Since the layout of music for display and printing is largely "graphic," and the programs are full of shortcuts and specialized utilities for placing, sizing, spacing, and editing lots of "glyphs," the result is that files generally are saved in "proprietary" formats unreadable by other (newer) programs.

The major program publishers generally produce "cheaper" programs for special and more limited needs; but it can be difficult to define exactly what features your own use requires, and then to find a specific program that provides most (almost never all) of your needed features among the things offered. (Quite obviously, no publisher wants to offer a $3 program that does everything their $800 program can do, and it's to their advantage to "omit" at least a few things that even the simpler program should do – even for the least demanding users with limited needs – in order to encourage "upgrading" to the more profitable ones.)

It's easy enough for a user who's found a program that does "everything" that user needs to do his/her thing, and to recommend it to others; but it can be very difficult for the "others" to find pre-acquisition assurance that they need/want exactly the same features, and that a recommended program really has all of what they want.

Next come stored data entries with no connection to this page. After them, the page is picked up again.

Relaxed structures: Rb2Ag2HfS4

In Rb2Ag2HfS4, one Hf atom in 4 was replaced by Nb or Sb. All runs used one cell of 36 atoms, in which the atoms and the lattice relaxed.

Rb2Ag2HfS4 (C222), relaxed in HSE06:
{"group": "C222", "cell": {"a": 6.142, "b": 13.628, "c": 6.114}, "sites": [["Ag", "2b", 0, 0.5, 0], ["Ag", "2d", 0, 0, 0.5], ["Hf", "2a", 0, 0, 0], ["Rb", "4k", 0.25, 0.25, 0.7366], ["S", "8l", 0.2225, 0.1047, 0.2228]]}

Rb2Ag2HfS4 (started in C222), relaxed in r2SCAN+D3(BJ)-ATM:
{"group": "C2", "cell": {"a": 6.044, "b": 13.374, "c": 6.021, "beta": 90.0}, "sites": [["Ag", "2a", 0, 0, 0], ["Ag", "2b", 0, 0.5, 0.5], ["Hf", "2a", 0, 0.5, 0], ["Rb", "4c", 0.25, 0.25, 0.2694], ["S", "4c", 0.2262, 0.3929, 0.7743], ["S", "4c", 0.2262, 0.607, 0.2257]]}

Nb substituting for Hf in Rb2Ag2HfS4 (C222), 1 in 4, spin-polarized, relaxed in HSE06:
36
Lattice="-3.0679 6.81 6.1031 -3.0679 -6.81 6.1031 12.2718 0 0" pbc="T T T"
Nb 3.068 -0.001 0
Ag 6.135 0.001 0.008
Hf 9.204 0.001 0
S 1.739 -1.435 1.314
S 4.391 1.435 1.319
S 7.84 -1.426 1.366
S 10.573 1.428 1.361
Ag 3.063 -0.002 3.041
Ag 9.209 0 3.057
Rb 1.563 -3.434 4.497
Rb 7.654 -3.391 4.497
Rb -1.542 3.416 4.499
Rb 4.593 3.41 4.497
S 4.443 -1.421 4.731
S 1.694 1.425 4.733
S -1.708 -1.435 4.753
S 7.844 1.43 4.75
Hf -3.067 0 6.115
Ag 0 -0.007 6.103
Hf 3.067 0 6.091
Ag 6.136 0.007 6.103
S 1.708 -1.435 7.454
S 7.829 -1.421 7.476
S -1.694 1.425 7.473
S 4.428 1.43 7.456
Rb -1.563 -3.434 7.709
Rb 4.618 -3.391 7.709
Rb 1.542 3.416 7.707
Rb 7.679 3.41 7.71
Ag 3.063 0 9.149
Ag -3.063 -0.002 9.166
S 4.432 -1.426 10.841
S 1.699 1.428 10.845
S -1.739 -1.435 10.892
S -4.391 1.435 10.887
Ag 6.137 0.001 12.198

Nb substituting for Hf in Rb2Ag2HfS4 (C222), 1 in 4, spin-polarized, relaxed in PBEsol:
36
Lattice="-2.9906 6.6535 5.9566 -2.9906 -6.6535 5.9566 11.9652 0 0.0013" pbc="T T T"
Hf 8.974 0.001 0.001
S 1.665 -1.424 1.31
S 4.314 1.421 1.308
S 7.6 -1.417 1.362
S 10.35 1.415 1.362
Ag 2.983 0.006 2.956
Ag 8.977 -0.004 2.986
Rb 1.515 -3.33 4.369
Rb 7.443 -3.3 4.376
Rb -1.5 3.313 4.367
Rb 4.507 3.32 4.376
S -1.631 -1.43 4.611
S 4.368 -1.41 4.575
S 1.617 1.423 4.582
S 7.613 1.421 4.607
Hf 2.992 0 5.94
Hf -2.99 0 5.974
Ag 0.001 -0.003 5.957
Ag 5.983 0.003 5.958
Ag -2.977 6.651 5.956
Nb 0.001 6.651 5.957
Ag 2.978 6.651 5.958
S 1.632 -1.43 7.303
S 7.599 -1.41 7.34
S -1.616 1.423 7.332
S 4.353 1.421 7.308
Rb -1.514 -3.33 7.545
Rb 4.524 -3.3 7.539
Rb 1.501 3.313 7.547
Rb 7.459 3.32 7.539
Ag 2.99 -0.004 8.929
Ag -2.982 0.006 8.957
S -1.664 -1.424 10.603
S 4.366 -1.417 10.553
S -4.313 1.421 10.606
S 1.617 1.415 10.553

Nb substituting for Hf in Rb2Ag2HfS4 (C222), 1 in 4, spin-polarized, relaxed in r2SCAN:
36
Lattice="-3.04 6.7542 6.0478 -3.04 -6.7542 6.0478 12.1619 0 0.0009" pbc="T T T"
Nb 3.04 0 0
Ag 6.08 0.001 0.007
Hf 9.121 0 0.001
S 1.702 -1.443 1.317
S 4.374 1.444 1.319
S 7.755 -1.431 1.366
S 10.491 1.43 1.363
Ag 3.036 0 3.011
Ag 9.125 -0.001 3.032
Rb 1.542 -3.394 4.428
Rb 7.59 -3.368 4.435
Rb -1.528 3.382 4.431
Rb 4.555 3.381 4.431
S -1.678 -1.438 4.701
S 4.418 -1.425 4.674
S 1.665 1.431 4.677
S 7.76 1.433 4.698
Ag 0 -0.002 6.048
Hf 3.041 0 6.033
Ag 6.081 0.002 6.048
Hf -3.04 0 6.063
S 1.679 -1.438 7.395
S 7.745 -1.425 7.423
S -1.664 1.431 7.419
S 4.403 1.433 7.399
Rb -1.541 -3.394 7.668
Rb 4.573 -3.368 7.662
Rb 1.529 3.382 7.665
Rb 7.608 3.381 7.666
Ag -3.035 0 9.085
Ag 3.038 -0.001 9.065
S 4.408 -1.431 10.731
S 1.672 1.43 10.734
S -1.701 -1.443 10.78
S -4.374 1.444 10.777
Ag 6.083 0.001 12.09

Nb substituting for Hf in Rb2Ag2HfS4 (C222), 1 in 4, spin-polarized, relaxed in r2SCAN+D3(BJ)-ATM:
36
Lattice="-3.0174 6.6855 6.0056 -3.0174 -6.6855 6.0056 12.0708 0 0.0005" pbc="T T T"
Nb 3.018 0.001 0
Ag 6.034 0.001 0.007
Hf 9.053 -0.001 0
S 1.682 -1.445 1.314
S 4.349 1.448 1.317
S 7.688 -1.434 1.362
S 10.421 1.431 1.36
Ag 3.013 0.001 2.991
Ag 9.056 -0.002 3.01
Rb 1.527 -3.355 4.381
Rb 7.536 -3.338 4.392
Rb -1.515 3.347 4.386
Rb 4.523 3.346 4.385
S 4.393 -1.427 4.634
S 1.644 1.434 4.638
S -1.657 -1.44 4.661
S 7.692 1.434 4.658
Hf -3.017 0 6.021
Ag 0 -0.001 6.006
Hf 3.018 0 5.991
Ag 6.036 0.001 6.006
S 1.657 -1.44 7.35
S 7.679 -1.427 7.378
S -1.643 1.434 7.374
S 4.379 1.434 7.354
Rb -1.527 -3.355 7.63
Rb 4.535 -3.338 7.62
Rb 1.515 3.347 7.625
Rb 7.549 3.346 7.627
Ag -3.012 0.001 9.021
Ag 3.015 -0.002 9.002
S 4.384 -1.434 10.65
S -1.682 -1.445 10.697
S -4.349 1.448 10.695
S 1.65 1.431 10.652
Ag 6.037 0.001 12.005

Sb substituting for Hf in Rb2Ag2HfS4 (C222), 1 in 4, spin-polarized, relaxed in HSE06:
36
Lattice="-3.0855 6.8261 6.1417 -3.0855 -6.8261 6.1417 12.3427 0 0.0003" pbc="T T T"
Ag 6.224 0.003 0.009
S 1.657 -1.481 1.414
S 7.902 -1.426 1.371
S 10.621 1.44 1.365
S 4.502 1.468 1.417
Ag 3.074 -0.013 3.126
Ag 9.265 0.009 3.066
Rb 7.67 -3.376 4.513
Rb -1.522 3.413 4.544
Rb 4.631 3.41 4.548
Rb 1.559 -3.447 4.577
S -1.717 -1.423 4.764
S 4.459 -1.43 4.799
S 1.712 1.425 4.795
S 7.888 1.428 4.769
Hf 6.171 -6.818 6.142
Ag 0 -0.016 6.142
Ag 6.171 0.015 6.142
Hf 9.258 0 6.127
Sb 0 6.816 6.142
Hf 3.085 0 6.157
S 1.717 -1.423 7.52
S 7.884 -1.43 7.485
S -1.712 1.425 7.488
S 4.454 1.428 7.515
Rb -1.559 -3.447 7.706
Rb 1.522 3.413 7.74
Rb 7.712 3.41 7.736
Rb 4.673 -3.376 7.771
Ag -3.074 -0.013 9.158
Ag 3.078 0.009 9.218
S -1.657 -1.481 10.869
S 4.441 -1.426 10.913
S 1.722 1.44 10.919
S -4.501 1.468 10.866
Ag 6.119 0.003 12.275

Sb substituting for Hf in Rb2Ag2HfS4 (C222), 1 in 4, spin-polarized, relaxed in PBEsol:
36
Lattice="-3.0031 6.6573 5.9801 -3.0031 -6.6573 5.9801 12.0137 0 0.0006" pbc="T T T"
Ag 6.038 0.001 0.002
S 1.566 -1.502 1.417
S 7.648 -1.413 1.37
S 10.379 1.427 1.367
S 4.434 1.489 1.419
Ag 3 -0.011 3.012
Ag 9.014 0.009 2.99
Rb 1.516 -3.359 4.431
Rb 7.47 -3.296 4.382
Rb -1.487 3.328 4.405
Rb 4.516 3.326 4.411
S -1.636 -1.412 4.611
S 4.382 -1.419 4.624
S 1.628 1.41 4.616
S 7.642 1.42 4.618
Ag 8.979 -6.656 5.979
Hf 6.007 -6.649 5.981
Hf -3.003 0 5.978
Ag 0 -0.01 5.98
Hf 3.004 0 5.982
Ag 6.007 0.01 5.981
Sb 0 6.65 5.98
S 1.637 -1.412 7.35
S 7.633 -1.419 7.337
S -1.627 1.41 7.344
S 4.372 1.42 7.343
Rb -1.515 -3.359 7.53
Rb 4.544 -3.296 7.579
Rb 1.488 3.328 7.555
Rb 7.499 3.326 7.551
Ag -3 -0.011 8.949
Ag 3.001 0.009 8.972
S -1.565 -1.502 10.544
S -4.434 1.489 10.542
S 4.367 -1.413 10.592
S 1.636 1.427 10.595

Sb substituting for Hf in Rb2Ag2HfS4 (C222), 1 in 4, spin-polarized, relaxed in r2SCAN:
36
Lattice="-3.0557 6.768 6.0779 -3.0557 -6.768 6.0779 12.2238 0 0.0004" pbc="T T T"
Ag 6.16 0.003 0.006
S 1.619 -1.502 1.414
S 7.81 -1.43 1.37
S 10.533 1.444 1.365
S 4.482 1.489 1.418
Ag 9.174 0.01 3.037
Ag 3.048 -0.013 3.079
Rb 7.602 -3.35 4.445
Rb 1.545 -3.419 4.494
Rb -1.515 3.387 4.47
Rb 4.589 3.382 4.473
S -1.688 -1.427 4.707
S 4.433 -1.434 4.729
S 1.68 1.426 4.723
S 7.8 1.434 4.713
Hf 6.112 -6.76 6.078
Ag 0 -0.015 6.078
Hf 3.056 0 6.085
Ag 6.112 0.014 6.078
Hf 9.168 0 6.071
Sb 0 6.759 6.078
S 1.689 -1.427 7.449
S 7.791 -1.434 7.427
S -1.679 1.426 7.433
S 4.424 1.434 7.443
Rb -1.544 -3.419 7.662
Rb 4.622 -3.35 7.711
Rb 1.515 3.387 7.686
Rb 7.635 3.382 7.683
Ag -3.047 -0.013 9.077
Ag 3.05 0.01 9.119
S -1.618 -1.502 10.742
S -4.482 1.489 10.738
S 4.414 -1.43 10.787
S 1.691 1.444 10.792
Ag 6.064 0.003 12.151

Sb substituting for Hf in Rb2Ag2HfS4 (C222), 1 in 4, spin-polarized, relaxed in r2SCAN+D3(BJ)-ATM:
36
Lattice="-3.03 6.7053 6.0262 -3.03 -6.7053 6.0262 12.1202 0 0.0001" pbc="T T T"
Ag 6.096 0.002 0.004
S 1.597 -1.518 1.405
S 7.732 -1.43 1.366
S 10.456 1.445 1.361
S 4.455 1.505 1.41
Ag 3.024 -0.013 3.034
Ag 9.095 0.011 3.013
Rb 1.531 -3.385 4.442
Rb 7.54 -3.321 4.395
Rb -1.5 3.353 4.418
Rb 4.554 3.351 4.423
S -1.668 -1.43 4.663
S 4.407 -1.434 4.673
S 1.655 1.425 4.665
S 7.727 1.439 4.671
Hf 6.06 -6.697 6.026
Hf -3.03 0 6.026
Ag 0 -0.014 6.026
Hf 3.03 0 6.026
Ag 6.06 0.013 6.026
Sb 0 6.698 6.026
S 1.668 -1.43 7.39
S 7.714 -1.434 7.38
S -1.655 1.425 7.387
S 4.394 1.439 7.382
Rb -1.531 -3.385 7.61
Rb 1.5 3.353 7.635
Rb 7.567 3.351 7.629
Rb 4.581 -3.321 7.657
Ag -3.024 -0.013 9.018
Ag 3.025 0.011 9.039
S -1.596 -1.518 10.648
S -4.455 1.505 10.643
S 4.388 -1.43 10.687
S 1.665 1.445 10.692
Ag 6.025 0.002 12.049

Relaxed structures: LiYAlSi2

One point defect at a time was put into LiYAlSi2: Li vacancy; Al vacancy; Li-on-Al antisite. The perfect cell has 35 atoms. Its lattice was held, and the atoms relaxed.

A neutral Li vacancy in LiYAlSi2 (Imm2), 35-atom cell, relaxed in PBE (VASP):
{"group": "C2", "cell": {"a": 17.143, "b": 8.56, "c": 9.787, "beta": 110.98}, "sites": [["Al", "2b", 0, 0.8435, 0.5], ["Al", "4c", 0.0699, 0.3345, 0.2106], ["Al", "4c", 0.1427, 0.8427, 0.9285], ["Al", "4c", 0.2142, 0.3438, 0.6425], ["Li", "4c", 0.0717, 0.5713, 0.7142], ["Li", "4c", 0.1425, 0.0688, 0.4295], ["Li", "4c", 0.2147, 0.5709, 0.1433], ["Si", "4c", 0.0101, 0.8608, 0.2468], ["Si", "4c", 0.0613, 0.3598, 0.4682], ["Si", "4c", 0.0823, 0.3696, 0.9587], ["Si", "4c", 0.1334, 0.8602, 0.1854], ["Si", "4c", 0.1538, 0.8614, 0.6739], ["Si", "4c", 0.2048, 0.36, 0.8977], ["Si", "4c", 0.2225, 0.3591, 0.3863], ["Y", "2a", 0, 0.6562, 0], ["Y", "4c", 0.0714, 0.151, 0.7159], ["Y", "4c", 0.1434, 0.6503, 0.4302], ["Y", "4c", 0.2126, 0.1509, 0.1415]]}

A neutral Al vacancy in LiYAlSi2 (Imm2), 35-atom cell, relaxed in PBE (VASP):
{"group": "C2", "cell": {"a": 17.143, "b": 8.56, "c": 9.787, "beta": 110.98}, "sites": [["Al", "4c", 0.0722, 0.482, 0.7141], ["Al", "4c", 0.1434, 0.9824, 0.4316], ["Al", "4c", 0.2156, 0.4885, 0.1388], ["Li", "2b", 0, 0.2083, 0.5], ["Li", "4c", 0.073, 0.7102, 0.2204], ["Li", "4c", 0.1452, 0.2123, 0.9282], ["Li", "4c", 0.2149, 0.7137, 0.6459], ["Si", "4c", 0.0079, 0.0002, 0.7494], ["Si", "4c", 0.0615, 0.5042, 0.9684], ["Si", "4c", 0.0808, 0.503, 0.4572], ["Si", "4c", 0.1307, 0.0106, 0.683], ["Si", "4c", 0.1482, 0.0006, 0.1726], ["Si", "4c", 0.2042, 0.5003, 0.3933], ["Si", "4c", 0.2246, 0.5113, 0.8824], ["Y", "2b", 0, 0.7959, 0.5], ["Y", "4c", 0.0715, 0.291, 0.2127], ["Y", "4c", 0.1414, 0.7984, 0.9302], ["Y", "4c", 0.2164, 0.2961, 0.6437]]}

A neutral Li-on-Al antisite in LiYAlSi2 (Imm2), 35-atom cell, relaxed in PBE (VASP):
{"group": "C2", "cell": {"a": 17.143, "b": 8.56, "c": 9.787, "beta": 110.98}, "sites": [["Al", "4c", 0.0717, 0.4829, 0.7144], ["Al", "4c", 0.1434, 0.9827, 0.4299], ["Al", "4c", 0.2143, 0.488, 0.1408], ["Li", "2a", 0, 0.984, 0], ["Li", "2b", 0, 0.2103, 0.5], ["Li", "4c", 0.0732, 0.7113, 0.2196], ["Li", "4c", 0.1436, 0.2114, 0.9277], ["Li", "4c", 0.2145, 0.7137, 0.644], ["Si", "4c", 0.0098, 0.003, 0.7453], ["Si", "4c", 0.0613, 0.5052, 0.9687], ["Si", "4c", 0.0806, 0.5035, 0.4586], ["Si", "4c", 0.1327, 0.0063, 0.6822], ["Si", "4c", 0.1515, 0.002, 0.1736], ["Si", "4c", 0.2041, 0.5038, 0.3959], ["Si", "4c", 0.2236, 0.506, 0.8848], ["Y", "2b", 0, 0.7952, 0.5], ["Y", "4c", 0.0723, 0.294, 0.2158], ["Y", "4c", 0.1443, 0.7959, 0.9283], ["Y", "4c", 0.2151, 0.2956, 0.6429]]}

Regardless of what program is used, or what it is capable of doing, you're unlikely to produce "professional quality" scores unless you know what good scores should look like, and for some purposes it may be necessary to know at least a bit about "traditions" of the music publishing business.

Regardless of how much we think we know about "scoring," most of us from can benefit from having a good, professional grade reference book to check out whether we're "doing it right" when questions pop up. One that I found some time ago, and that I can recommend, is Music Notation by Read, published by Taplinger, ISBN 0-8008-5453-5. My copy was $19.95 (US) from Barnes in 1996. I would expect that it is still in publication, although it's been perhaps a year since I've seen it on the bookstore shelves. I'm sure, if you find it, that it will be a little more expensive now; but it's been very much "worth having on the shelf" for me.